So with the prospect of a thousand deaths in Libya being a reason for involvement, the obvious question remains that 100,000 deaths in Syria somehow doesn't rise to the level of his rationale for intervention.  Excuses include that the situation is more complex (true, but sufficient?) and Syria has a more sophisticated air defense system supplied by the Russians, including some Russians who are manning it.  Somehow, that hasn't been a deterrent to Israel, who has bombed an almost-complete nuclear reactor and an arms convoy headed to Lebanon.

Chemical weapons use in Syria was claimed several times after Obama's stern warnings, most notably near Aleppo in March, but then Obama began waffling, saying that we didn't have a "chain of custody" as to who had used them, that we would have to await a UN study of the problem.  Even those with only a passing knowledge of the history of the UN would agree that a move like that practically consigns the problem to a black hole. 

The attacks mounted in number and severity – Aleppo again in April, Homs and Adra in May, and the administration begin to assert that we have assurances that Assad's forces are involved.  We would now supply military aid to the "moderate" rebels, though to date no weapons or similar support has been sent. 
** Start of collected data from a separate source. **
First-principles data

| compound | space group | case | functional | remark | result |
|---|---|---|---|---|---|
| Zn-Zr co-doped h-BN-like AlN (12.5% Zn, 12.5% Zr of cation sites), constrained to be planar | - | fully relaxed Al36Zn6Zr6N48 supercell, one special quasi-random structure | r²SCAN+rVV10 | not checked against measurements | lattice constant a 3.364 angstrom; cell parameter c 4.314 angstrom |
| O-covered Mo(110) (0.9 O atoms per nm² on the terrace) | - | etch step *MoO + *O → MoO2(g) (the Mo is an adatom, and takes O from the terrace), simulation cell with a 1.12 nm² cross-section parallel to the surface | rev-vdW-DF2//r²SCAN+rVV10 | not checked against measurements; a higher saddle may lie on the way; its electronic state is in doubt; other bonds change too; the open-shell product is less sure | Ea,overall (largest rise from any state to a later one, incl. desorption) 6.30 eV |
| stack of HfO2/SiO2 on Si(001) (model 2) | - | interface 4, the lower (001) face of Si against SiO2 | TASK | one small model of the interface; the same calculation in HSE06 missed its lab check | ΔEv (Si VBM − a-SiO2 VBM) 3.48 eV; electron barrier height from the Si CBM to the amorphous SiO2 CBM 4.01 eV |
| bare copper(111) | - | reaction Ru(EtCp)2 → C14H17Ru* + H* (by C-H scission; Ru(EtCp)2 = bis(ethylcyclopentadienyl)ruthenium) at a full inhibitor layer of methanesulfonic acid (bound by MeSO3H → CH3SO3* + ½ H2; 5.4 per nm²), less one molecule per cell,, surface cell area 1.48 nm², p = 10 Pa | transition-state theory on rev-vdW-DF2//r²SCAN+rVV10 | not checked against measurements; the inhibitors move aside, over an unknown barrier; the reference layer relaxed to a lower form; with estimated vibrations | Ea(from adsorbed state, 250 °C) in the Arrhenius rate law 1.68 eV; lg(k/s⁻¹) for the reaction starting from the adsorbed state, 250 °C -2.3; log10(k_rev/s⁻¹) at 250 °C 8.5; log10 of the reaction probability per impingement at T = 250 °C -14.7 |
| hydroxylated α-Al2O3(0001), with 15.3 bridging OH per nm² | - | band of the O-H stretch of hydrogen-bonded OH bonded to two Al (the lower in wavenumber of 2 such; one mode per cell) at the reacting site after the step O-H* + SiMe3(NMe2) → O-SiMe3* + HNMe2, 1.4 nm² cell | rev-vdW-DF2 | the product may have lower forms | mean length of the bonds involved in the stretch 0.976 angstrom |
| gas-phase reaction [In(NH2)3]2 → 2 In(NH2)3 | - | - | ωB97M(2)//PBE0-D3(BJ) | not checked against measurements | Δ_dissH(298 K) 195.1 kJ/mol |
| interstitial Ru in amorphous Si3N4 | - | 0 charge state, average over supercells | r2SCAN | not checked against measurements; a learned potential made the glass; the guest binds to a flaw of the glass in some cells | Em (10 Å, from lowest-energy site) 3.89 eV |
| Si | - | Si–In defect pair (Si_i–In_Si), charge 0, spin 1/2, about Cs symmetry, nucleus: In with 5 Si at 2.44 to 2.79 Å, part of the defect, 2.52 Å from the atom with the most spin | HSE06 | probably depends on the cell's size; the isotropic part lacks core polarization | indium-115 isotropic HFC constant 31.7 MHz; anisotropic ¹¹⁵In hyperfine interaction constant b (A∥ = a + 2b) 17.4 MHz |
| GaN | - | Sb at the N position, spin magnetic moments of 2 and 1 μB in charge states +2 and +1, respectively | r2SCAN | the spin is unsure; such values missed their lab check | E(q = +2, Req of q = +1) − E(q = +2, Req of q = +2) 0.37 eV; Huang–Rhys S of the final charge state +2 after a vertical transition at the geometry of charge state +1 9.5; effective phonon frequency ħΩ for charge state +2 in the +2/+1 configuration coordinate diagram 29 meV; E(q = +1, Req of q = +2) − E(q = +1, Req of q = +1) 0.44 eV; Huang–Rhys S of the final charge state +1 after a vertical transition at the geometry of charge state +2 10; effective phonon frequency ħΩ for charge state +1 in the +2/+1 configuration coordinate diagram 33 meV |
| extra tin atom in fluorosilicate glass (SiOF) with F content of 7% | - | charge state q = 0, lowest-energy site per supercell, averaged over supercells | r2SCAN | not checked against measurements; the glass is a bond-switching model | E_sol vs. bulk Sn 2.65 eV; insertion energy relative to an isolated Sn atom -0.48 eV |
| gaseous Sn(tBu)4 | - | - | PBE0-D3(BJ) | - | dipole moment 0.00 D; HOMO eigenvalue -6.52 eV; calculated HOMO/LUMO gap, ΔEH-L 6.27 eV; zero-point vibrational energy (ZPVE) 1273.8 kJ/mol; S°(298 K) 657 J/(mol K); calculated harmonic wavenumber of the strongest IR absorption band 3001 cm^-1 |
| c-Ge (Fd-3m) at a substitutional As doping level of 3.4×10²⁰ cm⁻³ (atomic fraction 0.781%) | - | neutral dopants on a regular lattice, r2SCAN cell of the dopant-free crystal, SOC off, L valley used for the CBM | LAK on r²SCAN geometries | not checked against measurements | calculated undoped band-gap energy Eg0 0.754 eV |
| am-In2O3 | - | In atom (neighbours O at 2.08, 2.11, 2.14, 2.18 and 2.30 Å; nearest metal In at 3.21 Å; 2.23 Å from the defect) at an O vacancy (charge +1; the missing O was bonded to 4 In; nearest metals In at 1.9 Å, In at 2.2 Å, In at 2.2 Å, In at 2.7 Å and In at 4.0 Å) | LAK on r²SCAN geometries | a learned potential made the glass; it may ionize in a larger cell; this form is never the stable one in HSE06 | spin-up minus spin-down s-electron count in the atomic PAW sphere 0.001 electrons; atomic p spin population (PAW sphere) 0.000 electrons; d-projected spin population within the atomic PAW sphere 0.004 electrons |
| clean (0001) surface of ruthenium | - | band of the up-and-down vibration of H bonded to three Ru (one mode per cell) at the reacting site before the step Br* + H* → HBr (earlier: HBr dissociates at a bond to H), cell covering 1.0 square nanometres | rev-vdW-DF2 | such values missed their lab check in r2SCAN+rVV10 | harmonic wavenumber 1117 cm^-1 |
| gas-phase reaction GeH3(tBu) → GeH3 + tBu | - | - | r²SCAN-D4//PBE0-D3(BJ) | - | enthalpy of bond dissociation at 298 K 257.8 kJ/mol |
| gas-phase reaction VO(OtBu)3 → VO(OtBu)2 + OtBu | - | - | PBE0-D3(BJ) | - | initial-state V-O bond length for the ligand that is lost 1.752 angstrom; Wiberg-Mayer bond order to the leaving group (total) 0.95; relaxed force constant of the breaking bond 401 N/m; Q_Bader(L), L = leaving ligand, reactant geometry -0.49 e; electronic bond dissociation energy without fragment relaxation 393 kJ/mol |
| HPd3Tl | Pm-3m | r2SCAN-relaxed structure | r²SCAN + SOC | - | mean Fermi velocity vF 6.50 ×10⁵ m/s |
| regular network O atom close to the interface of amorphous HfO2 on amorphous InGaZn4O7 | - | 1.0 Å into the amorphous HfO2 from interface 1, total charge +1, reaction: O-H → H on another O, sought towards the channel's middle | r2SCAN | one path at one site in one model; not checked against measurements | activation barrier in the forward direction 0.24 eV; reverse barrier 0.33 eV; energy of the final state relative to the initial state -0.09 eV |
| bare TiN(100) | - | reaction MoF6 → MoF6* (between the inhibitors) at a full inhibitor layer of aniline (bound by aniline → C6H6N* + ½ H2; 4.5 per nm²), 1.78 nm² cell, gas at 10 Pa | transition-state theory on r²SCAN+rVV10 | not checked against measurements; from a constrained structure, not a true saddle; the adsorbed precursor is ionized, so this holds only at about one per cell; the top may be a constrained point on the way into the layer; with estimated vibrations | log10 of the net rate per site in s⁻¹ at 250 °C, for this reaction in the absence of competing ones -3.8; log10 of the net rate per site in s⁻¹ at 400 °C, for this reaction in the absence of competing ones -2.8; log10 of the net rate per site in s⁻¹ at 550 °C, for this reaction in the absence of competing ones -2.1 |
| As4Ta5 | I4/m | r2SCAN-relaxed structure | PBEsol + Boltzmann transport with a constant mean free path | not checked against measurements | transverse orbital magnetoresistance Δρ/ρ at Bλ = 100 T nm (averaged over three axes) 2.6 %; transverse orbital magnetoresistance Δρ/ρ at Bλ = 1000 T nm (averaged over three axes) 61 %; relative resistivity change from orbital motion in a longitudinal magnetic field, averaged over three axes at Bℓ = 100 T nm 1.8 %; relative resistivity change from orbital motion in a longitudinal magnetic field, averaged over three axes at Bℓ = 1000 T nm 45 % |
| Al2O3 on Ga-terminated GaSb(001) | - | Al atom (bonded to 6 O at 1.89 to 2.09 Å; 2.3 Å into the amorphous Al2O3 from the interface) in a stack | HSE06 ΔSCF | atoms' shifts narrowly missed their lab check; one small model of the interface; the frozen core made Al's shifts 12% off in test molecules | Al 2p chemical shift from the average binding energy in the bulk-like region of the amorphous Al2O3 -0.30 eV |
| gaseous IrO2H2 | - | name: dihydridodioxoiridium | ωB97M-V//ωB97X-D3(BJ) | not checked against measurements; spin-contaminated | electron affinity at the fixed neutral geometry 1.60 eV |
| amorphous Ga-Zn-O with Ga:Zn = 2:1 | - | O atom (bonded to 3 Ga; 3.23 Å from the defect) at interstitial H (charge -1; as H on metal; nearest metals Ga at 1.6 Å, Zn at 1.8 Å, Ga at 2.9 Å, Ga at 3.2 Å and Zn at 3.2 Å) | r2SCAN | such values missed their lab check; a learned potential made the glass; usually not the lowest form at this charge; includes a lasting rearrangement of the glass | C_Q(¹⁷O) 5.90 MHz; quadrupole asymmetry parameter η 0.36 |
| clean Si0.5Ge0.5(001)-(2×1), coherently strained to the Si lattice constant (−2.0%) | - | reaction Ge (adatom) + Si (top layer) → Ge (top layer) + Si (adatom) (an adatom's exchange into the top layer), cell cross-section 2.36 nm² parallel to the surface | HSE06-D3(BJ)//r²SCAN+rVV10 | not checked against measurements; one random arrangement of the alloy | activation energy 1.28 eV; reverse barrier 1.00 eV |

Calculated properties

Formula  Symmetry  Method  V/N [Å³ per atom]  expt.
Co2NiPtSi8  I4/mmm  PET-OMat-S (machine-learned potential)  13.7  -
InGaAlP3  P3m1  PET-MAD-S 1.6 (machine-learned potential)  22.1  -
alpha-Ta2C  P-3m1  PBEsol  13.6  volume = 13.77 Å³/atom (293 K, diffraction)
ordered Cs0.25K0.75Br  #229  SevenNet-l3i5 (machine-learned potential)  36.0  -
ordered BiSbSe0.25S0.25Te2.5  #1  SevenNet-l3i5+D3(BJ) (machine-learned potential)  31.5  -
NbMo  #65  PBEsol  16.3  -
TiNbCN  R3m  MACE-MPA-0 (machine-learned potential)  10.4  -
cesium dichloroiodate  #166  LDA  31.2  volume = 35.27 Å³/atom (diffraction)
ordered LuAl0.5Ga0.5O3  #146  PBE  11.1  -
FeNi2C  #9  PBEsol  9.6  -
laurionite-type HPbOBr  -  LDA  17.6  -
ordered PbSe0.8Te0.2  #12  PET-OMat-S (machine-learned potential)  31.1  -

r2SCAN meta-GGA run on tetragonal BaMg2MnS4 (I-42m) finished: density = 3.20 g/cm³, energy above competing phases = 140 meV/atom, cohesive energy = 4.17 eV/atom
First-principles data

HSE06+SOC gives mobile holes (h⁺) in BaAu2S2 in I4_1/amd a Seebeck coefficient at 300 K (doping 1e+18 per cm³) of 552 μV/K, a Seebeck coefficient at 300 K (doping 1e+19 per cm³) of 357 μV/K, a Seebeck coefficient at 300 K (doping 1e+20 per cm³) of 181 μV/K and a Seebeck coefficient at 300 K (doping 1e+21 per cm³) of 49 μV/K.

Computed values

r²SCAN+rVV10 gives a shorted capacitor of monoclinic (P21/c) Hf0.5Zr0.5O2 (001) between Ti-ended TiN(111) electrodes (8 cation planes thick, ordered alloy, clamped to the polar phase's lattice, twofold axis a along the polar phase's long axis, rock-salt TiN strained to fit the film, abrupt single-domain model, at the wider of its two interfaces) (remark: not checked against measurements; the film reconstructed here) an areal density of Zr(film)–Ti(electrode) contacts of 13.9 per nm², a shortest distance from a film zirconium atom to an electrode titanium atom of 3.05 Å and an average contact length d_avg from zirconium in the film to titanium in the electrode of 3.47 Å.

Then came the attack on 21 August on a rebel-held area on the eastern edge of Damascus, which killed an estimated 1429 people.  The administration stated that it was convinced that Assad's forces launched the attack.  Along with other evidence not disclosed, one source cited a recording of a conversation between higher headquarters and the local Syrian Army commander which included an initial refusal of the commander on the scene to fire on civilians, followed by a threat of death if he did not.  Another source indicates that the attack was far more intense than ordered, a mistake in magnitude.  New indications are that Basher al-Assad has lost direct control of the weapons, that his hot-headed, high-ranking brother Maher had hijacked the system and authorized the attack.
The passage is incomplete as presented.